Would really appreciate if anyone could shed some light on a BGP case that I have observed. We have a client that is multihomed to two upstreams via BGP: through us and through another one. From a certain looking-glass site, 'show ip bgp x.x.x.x' shows us to be the BEST path, but an actual 'traceroute' traverses through their other upstream's network.
Is this normal with BGP? If so, when and/or why does this happen? If not, can anyone suggest a way to correct this? We are only providing transit services to our client, and the only way that they can force traffic to pass through us is by shutting down their bgp session with their other upstream.
Need your help badly :-(
Which end was the trace done from? Routing is a two way process. Just because a site on the outside sees a best path to the client through you doesnt mean the client sees you as the best path to that site.
If the trace was from the LG site what are they doing to see that you are the best path? Where does the trace turn the wrong way?
Tnx to your reply. If there'd be any issue about the IGP cost, then how come the looking-glass sees us as the best path? The looking-glass that I used was the oregon-ix route server, which you can telnet into and allows you to enter cisco commands. The 'show ip bgp x.x.x.x' result says that we are indeed the best path (Origin IGP, metric 6, localpref 100, valid, external, best).
sh ip bgp does not show the route table that is being used, only the bgp info. Look at the route table.
Tnx to your reply. I think I got your point. I thought that the bgp info absolutely tells us that the best path that bgp sees is indeed the 'best route' , as if the actual route itself was considered to determine the best path. I should later be making several tests to prove this.
On the other hand, what would then be the significance of the bgp info stating the best path? Should it be considered a suggestion for us to make sure that the actual routes adhere to it, and make routing modifications as necessary?
The best bgp path may also be the path in the route table. I just wanted to point out the difference between looking at the data that "can" become routes and looking at the routes themselves. If there are multiple routing processes they all build databases and select best paths but where they overlap the routing process with the best AD gets its route put in the route table.
In you case I'm a little confused about how far (hops) this site is and why you would say they are pointing to one of your ingress points. Seems like they would point to a next hop to reach year address space.
If the path directly to the customer from your network is straight to the customer, and not out your upstream, and if the bestpath in the looking glass shows your path as the best path, there's not much more you can control. The one critical question you've not answered is where the traceroute was done from? The customer site? The looking glass site?
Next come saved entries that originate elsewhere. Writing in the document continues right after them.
{"compound": "monoclinic HfZr3Ni2Ge2Si2", "space_group": "Cm", "method": "r²SCAN", "shortest Zr–X distance (X in the first shell) [Å]": 2.720, "longest center-to-vertex distance in the Zr coordination polyhedron [Å]": 3.431}
{"compound": "orthorhombic PbVS3", "space_group": "Cmc21", "system": "spins antiparallel between neighbouring (100) planes", "method": "r²SCAN", "net magnetic moment μ [μ_B/atom]": 0.0}
{"compound": "MoSiGe", "space_group": "P3212", "system": "+0.75% biaxial strain in the (11-20) plane", "method": "r²SCAN", "strain energy per atom [meV/atom]": 2.184, "direction-averaged in-plane stress σip (positive for tension) [GPa]": 3.336}
{"compound": "rhombohedral Ni4ZnO8", "space_group": "R-3m", "method": "r²SCAN-L", "net magnetic moment μ [μ_B/atom]": 0.1}
{"compound": "orthorhombic Ti2V2CN3", "space_group": "Cmmm", "method": "TPSS", "electronic density of states near the Fermi level (within about 0.2 eV) [states/eV per atom]": 0.519}
{"compound": "TaW2B4", "space_group": "Immm", "method": "PET-MAD-S 1.6 (machine-learned potential)", "atomic volume [Å^3/atom]": 10}
{"compound": "MnFe", "space_group": "Cmmm", "system": "+2.4% biaxial strain in the (010) plane", "method": "MEAM (force field)", "strain energy per atom [meV/atom]": 4.001, "direction-averaged in-plane stress σip (positive for tension) [GPa]": 1.828}
{"compound": "trigonal Pb3Hg5Te8", "space_group": "P3m1", "method": "r²SCAN", "remark": "doubtful: the gap is so narrow that the bands may be crossed or inverted", "theoretical direct band gap [eV]": 0.075}
{"compound": "Co2Pt2Cu3", "space_group": "C2/m", "system": "-0.75% biaxial strain in the (001) plane", "method": "PBEsol+DMFT", "theoretical Eg [eV]": 0.0}
{"compound": "hexagonal NbC", "space_group": "P-6m2", "system": "uniaxial strain ε = -0.8% along [0001]", "measured": "unstrained NbC (phase not stated): band gap 0 eV (a metal, no gap)", "method": "PBEsol+SOC", "theoretical Eg [eV]": 0.0}
{"compound": "cubic Li2RhGa", "space_group": "F-43m", "measured": "volume 13.72 Å³/atom (diffraction)", "method": "GGA-PBEsol", "atomic volume [Å^3/atom]": 13}
{"compound": "V6SnSb", "space_group": "Pm-3", "method": "HISS", "atomic volume [Å^3/atom]": 14}
{"compound": "hexagonal Ca5MgSe6", "space_group": "P-62m", "method": "HSE", "E_f [eV atom⁻¹]": -2.0}
{"compound": "CoPSe", "space_group": "P21/c", "system": "at 12 GPa", "method": "HSE", "theoretical Eg [eV]": 0.9}
{"compound": "orthorhombic V3NbW2Ag2", "space_group": "Pmm2", "system": "3 GPa", "method": "HSE", "atomic volume [Å^3/atom]": 15}
{"compound": "monoclinic HfNb2Sn", "space_group": "P21/m", "method": "GGA-PBEsol", "E_f [eV atom⁻¹]": -0.2}
{"compound": "In8P3Sb5", "space_group": "Cm", "system": "Cm order with 29% unlike pairs", "method": "PET-OMat-S (machine-learned potential)", "atomic volume [Å^3/atom]": 32}
{"compound": "monoclinic AgCuSnTe3", "space_group": "P21/m", "system": "uniaxial strain ε = -0.8% along [100]", "method": "r²SCAN", "unit cell dimension a [Å]": 8.293, "cell parameter along the b axis [Å]": 4.340, "unit-cell edge length c [Å]": 8.824, "ρ [g/cm3]": 7.042, "average nearest-neighbour interatomic distance [Å]": 2.808, "shortest Sn–X distance (X in the first shell) [Å]": 2.985}
{"compound": "tetragonal TiRu5Al4", "space_group": "P4/mmm", "system": "5 GPa", "method": "HSE", "electronic density of states near the Fermi level (within about 0.2 eV) [states/eV per atom]": 0.423}
{"compound": "monoclinic LaGaTeSe", "space_group": "Pm", "method": "GGA-PBEsol", "atomic volume [Å^3/atom]": 26}
{"compound": "cubic MgTaCu4", "space_group": "F-43m", "system": "biaxial ε∥ = +1.5%, (001) plane", "method": "sX-LDA", "electronic density of states near the Fermi level (within about 0.2 eV) [states/eV per atom]": 0.547}
{"compound": "C6H12O6Re2S2", "space_group": "P-1", "method": "TASK", "remark": "doubtful", "hole conductivity effective mass (directional harmonic mean) [m0]": 4.858}
{"compound": "monoclinic La2Zr2O7", "space_group": "C2/m", "method": "SCAN+rVV10", "theoretical direct band gap [eV]": 4.507}
{"compound": "ScAuGa", "space_group": "P-6m2", "method": "OFR2", "atomic volume [Å^3/atom]": 18}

If it's from the looking glass site, there are any number of possible explainations. For instance, are you seeing more than one route in the looking glass results? Have you tried other looking glasses? Look at the entire as path the looking glass shows; any of these AS' could be redirecting the traffic from the path towards you to the path towards the other isp.
By the way, is it possible that the other ISP is advertising a longer prefix than the one you're advertising? Are you aggregating this address space? Are you looking at the actual customer prefix at the looking glass, or at some aggregate?
It might be better if you just gave us the output of the local show ip route and show ip bgp for this customer's prefix (?). :-)
Thanks for the added info.
The traceroute was originated from the looking-glass site and we see only a single route at a time, and that what really confuses us, because the route is know via a bgp advertisement which should mean to be derived from the designated best path.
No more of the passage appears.